Word for word, repeat every record.

Entries taken from a collection:
· · · · · · ·

First-principles data

HSE06 gives Ta<sub>2</sub>AuAl [P4/mmm, #123] (remark: doubtful: it includes the strain energy of another functional's geometry) an energy of formation of -0.21 eV per atom.

LDA gives La<sub>2</sub>Ir<sub>2</sub>Pt<sub>4</sub>Zn [C2/m, #12] (remark: doubtful: it includes the strain energy of another functional's geometry) an energy of formation of -0.60 eV per atom.

SCAN gives ordered BiSbSTe<sub>1.5</sub>Se<sub>0.5</sub> [Cm, #8] (remark: doubtful: it includes the strain energy of another functional's geometry) an energy of formation of -0.16 eV per atom.

When NaReO4 (I41/a) is measured, the formation enthalpy is -1057 kJ/mol (evaluated thermochemical data). r2SCAN predicts that NaReO<sub>4</sub> (sodium perrhenate) [I4<sub>1</sub>/a, #88] has an energy of formation of -1.92 eV per atom.

AM05 gives BeP<sub>2</sub> (beryllium diphosphide) [C2/c, #15] (remark: doubtful: it includes the strain energy of another functional's geometry) an energy of formation of -0.30 eV per atom.

HSE06 gives CaPt<sub>2</sub>In [P6<sub>3</sub>/mmc, #194] (remark: doubtful: it includes the strain energy of another functional's geometry) an energy of formation of -0.83 eV per atom.

PBEsol gives ordered Na<sub>0.5</sub>Li<sub>0.5</sub>VSe<sub>0.25</sub>S<sub>1.75</sub> [Cm, #8] an energy of formation of -1.17 eV per atom.

GAM predicts that LaZnAsN [P6<sub>3</sub>mc, #186] (remark: doubtful: it includes the strain energy of another functional's geometry) has an energy of formation of -0.32 eV per atom.

rev-vdW-DF2 predicts that W<sub>2</sub>MoS<sub>4</sub>Te<sub>2</sub> [Cm, #8] has an energy of formation of -0.67 eV per atom.

mBEEF gives ordered ZrS<sub>0.5</sub>Se<sub>1.5</sub> [Pmn2<sub>1</sub>, #31] (remark: doubtful: it includes the strain energy of another functional's geometry) an energy of formation of -1.52 eV per atom.

r2SCAN gives Fe<sub>6</sub>AlGaB [P-6, #174] an energy of formation of -0.16 eV per atom.

r2SCAN+SOC predicts that Sc3RhPt3 [R-3] (remark: doubtful: it includes the strain energy of another functional's geometry) has an energy of formation of -1.17 eV per atom.

PBEsol gives SrCaSn [F-43m, #216] an energy of formation of -0.62 eV per atom.

PBEsol predicts that TaCo<sub>4</sub>Al<sub>3</sub> [I4/mmm, #139] has an energy of formation of -0.54 eV per atom.

HSE06 predicts that a sheet of CoTeI [P2<sub>1</sub>/m, #11] (1 layer) (remark: doubtful: it includes the strain energy of another functional's geometry) has an energy of formation of -0.28 eV per atom.

MACE-MPA-0 (machine-learned potential) gives Al<sub>5</sub>InN<sub>5</sub>As [Cm, #8] an energy of formation of -0.90 eV per atom.

PBEsol predicts that Ti<sub>5</sub>NiGa<sub>4</sub> [P4/mmm, #123] has an energy of formation of -0.50 eV per atom.

HSE06 predicts that WMo2CrN4 [P3m1] has an energy of formation of -0.22 eV per atom.

BLYP gives Sn<sub>3</sub>CdS<sub>4</sub> [Pm-3m, #221] an energy of formation of -0.48 eV per atom.

r2SCAN+D3(BJ) predicts that a sheet of InAlTe<sub>3</sub> [R3m, #160] (1 layer) has an energy of formation of -0.32 eV per atom.

r2SCAN+D3(BJ) predicts that Po<sub>6</sub>Bi<sub>2</sub>As<sub>4</sub>Se<sub>3</sub> [C2/m, #12] has an energy of formation of -0.07 eV per atom.

TM predicts that ordered AgSnSi<sub>0.5</sub>Ge<sub>0.5</sub>Se<sub>4</sub> [C2, #5] (remark: doubtful: it includes the strain energy of another functional's geometry) has an energy of formation of -0.19 eV per atom.

r2SCAN+D3(BJ) gives W<sub>3</sub>VSe<sub>5</sub>Te<sub>3</sub> [Pm, #6] an energy of formation of -0.44 eV per atom.

HSE06 predicts that BaRhZn<sub>2</sub> [R3m, #160] (remark: doubtful: it includes the strain energy of another functional's geometry) has an energy of formation of -0.39 eV per atom.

· · · · · · ·

# [EXERCISE RESULT]
First-principles data

HSE06 gives Ta<sub>2</sub>AuAl [P4/mmm, #123] (remark: doubtful: it includes the strain energy of another functional's geometry) an energy of formation of -0.21 eV per atom.

LDA gives La<sub>2</sub>Ir<sub>2</sub>Pt<sub>4</sub>Zn [C2/m, #12] (remark: doubtful: it includes the strain energy of another functional's geometry) an energy of formation of -0.60 eV per atom.

SCAN gives ordered BiSbSTe<sub>1.5</sub>Se<sub>0.5</sub> [Cm, #8] (remark: doubtful: it includes the strain energy of another functional's geometry) an energy of formation of -0.16 eV per atom.

When NaReO4 (I41/a) is measured, the formation enthalpy is -1057 kJ/mol (evaluated thermochemical data). r2SCAN predicts that NaReO<sub>4</sub> (sodium perrhenate) [I4<sub>1</sub>/a, #88] has an energy of formation of -1.92 eV per atom.

AM05 gives BeP<sub>2</sub> (beryllium diphosphide) [C2/c, #15] (remark: doubtful: it includes the strain energy of another functional's geometry) an energy of formation of -0.30 eV per atom.

HSE06 gives CaPt<sub>2</sub>In [P6<sub>3</sub>/mmc, #194] (remark: doubtful: it includes the strain energy of another functional's geometry) an energy of formation of -0.83 eV per atom.

PBEsol gives ordered Na<sub>0.5</sub>Li<sub>0.5</sub>VSe<sub>0.25</sub>S<sub>1.75</sub> [Cm, #8] an energy of formation of -1.17 eV per atom.

GAM predicts that LaZnAsN [P6<sub>3</sub>mc, #186] (remark: doubtful: it includes the strain energy of another functional's geometry) has an energy of formation of -0.32 eV per atom.

rev-vdW-DF2 predicts that W<sub>2</sub>MoS<sub>4</sub>Te<sub>2</sub> [Cm, #8] has an energy of formation of -0.67 eV per atom.

mBEEF gives ordered ZrS<sub>0.5</sub>Se<sub>1.5</sub> [Pmn2<sub>1</sub>, #31] (remark: doubtful: it includes the strain energy of another functional's geometry) an energy of formation of -1.52 eV per atom.

r2SCAN gives Fe<sub>6</sub>AlGaB [P-6, #174] an energy of formation of -0.16 eV per atom.

r2SCAN+SOC predicts that Sc3RhPt3 [R-3] (remark: doubtful: it includes the strain energy of another functional's geometry) has an energy of formation of -1.17 eV per atom.

PBEsol gives SrCaSn [F-43m, #216] an energy of formation of -0.62 eV per atom.

PBEsol predicts that TaCo<sub>4</sub>Al<sub>3</sub> [I4/mmm, #139] has an energy of formation of -0.54 eV per atom.

HSE06 predicts that a sheet of CoTeI [P2<sub>1</sub>/m, #11] (1 layer) (remark: doubtful: it includes the strain energy of another functional's geometry) has an energy of formation of -0.28 eV per atom.

MACE-MPA-0 (machine-learned potential) gives Al<sub>5</sub>InN<sub>5</sub>As [Cm, #8] an energy of formation of -0.90 eV per atom.

PBEsol predicts that Ti<sub>5</sub>NiGa<sub>4</sub> [P4/mmm, #123] has an energy of formation of -0.50 eV per atom.

HSE06 predicts that WMo2CrN4 [P3m1] has an energy of formation of -0.22 eV per atom.

BLYP gives Sn<sub>3</sub>CdS<sub>4</sub> [Pm-3m, #221] an energy of formation of -0.48 eV per atom.

r2SCAN+D3(BJ) predicts that a sheet of InAlTe<sub>3</sub> [R3m, #160] (1 layer) has an energy of formation of -0.32 eV per atom.

r2SCAN+D3(BJ) predicts that Po<sub>6</sub>Bi<sub>2</sub>As<sub>4</sub>Se<sub>3</sub> [C2/m, #12] has an energy of formation of -0.07 eV per atom.

TM predicts that ordered AgSnSi<sub>0.5</sub>Ge<sub>0.5</sub>Se<sub>4</sub> [C2, #5] (remark: doubtful: it includes the strain energy of another functional's geometry) has an energy of formation of -0.19 eV per atom.

r2SCAN+D3(BJ) gives W<sub>3</sub>VSe<sub>5</sub>Te<sub>3</sub> [Pm, #6] an energy of formation of -0.44 eV per atom.

HSE06 predicts that BaRhZn<sub>2</sub> [R3m, #160] (remark: doubtful: it includes the strain energy of another functional's geometry) has an energy of formation of -0.39 eV per atom.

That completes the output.